Andrew on: His thoughts on the Top Two

If there was any question at all about how Andrew from Redmond feels about the Top Two primary, that’s all cleared up. The guy hates it.

And how.

Ok, so he writes a very long post about how the Top Two is very bad, so I’m just going to wade into this and see where I end up. It looks like we’ll just go rant for rant.

One of the problems with how the Top Two is rolling out is that the parties are asking local organizations to hold nominating conventions. I’ve said, and others as well, that these conventions are a tool to be used later when the parties move to have the Supreme Court reconsider their decision.

Andrew is much kinder to the state Dems intentions, saying rather they are “gamely fighting to ensure that there will be somebody carrying the party’s banner.” Oh, I’d say they’re creating an official record for the court that the Top Two hurts their freedom of association.

Later on, Andrew writes this:

Meanwhile, the 36th Legislative District has refused to even hold a nominating convention. The two Democrats running there are John Burbank and Reuven Carlyle. Its leaders, who aren’t giving their district’s precinct committee officers much credit, argue that having only PCOs pick the nominee isn’t democratic.

I enjoyed reading that local party leaders thought giving a decision over to PCOs would be undemocratic. Which, it really would be. If the 36th LD holds to the average of King County, their PCOs really weren’t elected in a Democratic fashion. Last time I checked, less than a third of the possible PCOs positions across the county were elected and less than 2 percent of all the positions available were contested. The rest of the PCOs now serving in the 36th and across King County are appointed.

I wish it weren’t this way, but handing a decision over to PCOs to decide is necessarily undemocratic because of the lack of participation in PCO elections.

There is a central question that I run into when I talk about this issue with folks who aren’t involved in party politics. They wonder why the state of Washington should pay for what party activists argue is a private party function.

Andrew:

The choice belongs to the people of our party. It’s too expensive to hold special caucuses in every jurisdiction every year. And they don’t attract the numbers that a presidential caucus does. That is why we really need the open primary.

The choice belongs to the people of the party, but we can’t pay for it. We need the state to pay for our private party function.

Well, I’ll agree, we don’t have enough money to pay for precinct caucuses every time we want to nominate someone. We also don’t have the volunteers. We do have enough money (collectively) to run campaigns, put televisions ads up and pay consultants.

What we don’t have the structure, resources or people to actually get people involved in our organization. We may sound grassroots, but we’re not. Very few people actually participated in our caucuses as compared to voter turnout in other elections, and we barely had the capacity for that.

I can see why people don’t like the open primary, or any system that gives too much control to parties in Washington. They don’t trust us because they aren’t part of us.

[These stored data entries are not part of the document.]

Estimates from a network trained on simulations for real and hypothetical materials.

When MgAl₂F₈ (C2/c) is calculated with ML-r2SCAN and r2SCAN+rVV10, the electronic part of the relative permittivity (ε_el) is 1.9.

We ran ML-r2SCAN+rVV10 and PBEsol+U on CsHoCoS3 (Cmcm) and found that its electronic part of the relative permittivity (ε_el) is 5.9.

We ran ML-HSE on Sr₂IrTaO₆ (Cm) and found that its electronic part of the relative permittivity (ε_el) is 5.0.

When SbSeSF (C2) is calculated with ML-HSE, the electronic part of the relative permittivity (ε_el) is 6.2.

We ran ML-HSE on TiP₂O₆F₂ (P3̄m1) and found that its electronic part of the relative permittivity (ε_el) is 2.9.

When CuZnScS₃ (R3m) is calculated with ML-r²SCAN, the electronic contribution to the dielectric constant from r2SCAN is 7.8.

When AgCu₂InGeS₅ (Cc) is calculated with ML-r²SCAN, the electronic contribution to the dielectric constant from r2SCAN is 9.

We ran ML-r2SCAN and r2SCAN+rVV10 on BaAg₂SiSe₄ (I222) and found that its electronic part of the relative permittivity (ε_el) is 6.6.

We ran ML-HSEsol on NaSrAs (P6̄2m) and found that its electronic part of the relative permittivity (ε_el) is 7.2.

We ran ML-r2SCAN and r2SCAN+rVV10 on Sr₂La₂O₅ (R3̄m) and found that its electronic part of the relative permittivity (ε_el) is 3.9.

When barium magnesium tetrafluoride (I4₁/a) is calculated with ML-HSE, the electronic part of the relative permittivity (ε_el) is 2.1.

We ran ML-r²SCAN on molybdenum dinitride (P6̄m2) and found that its electronic part of the relative permittivity (ε_el) is 15.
# Machine-learning estimates for materials that may not exist (not first-principles results)

crystal, symmetry, functional, G-modulus [GPa]
As2 B1 Fe3 Mn1, "P42/m, No. 84", ML-r2SCAN, 51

Washington Dems do good job on reminding PCOs to file

Giving credit where its due. Last Friday I hyperventilated, pointing out that the Washington Democrats seemingly weren’t doing anything to encourage people to run for PCO. Of all the two faced…

Anyway, I got a letter tonight not only reminding me to file (since I’m already a PCO), but providing me with the right form. Well, good on you.

But, before I give them too much credit, it would have been better to send letters to everyone who attended a caucus, to ask them to run as well. Its one thing to remind folks who are already PCOs (even though they might have been appointed in the past couple of years), but its another thing to get new folks into the fold.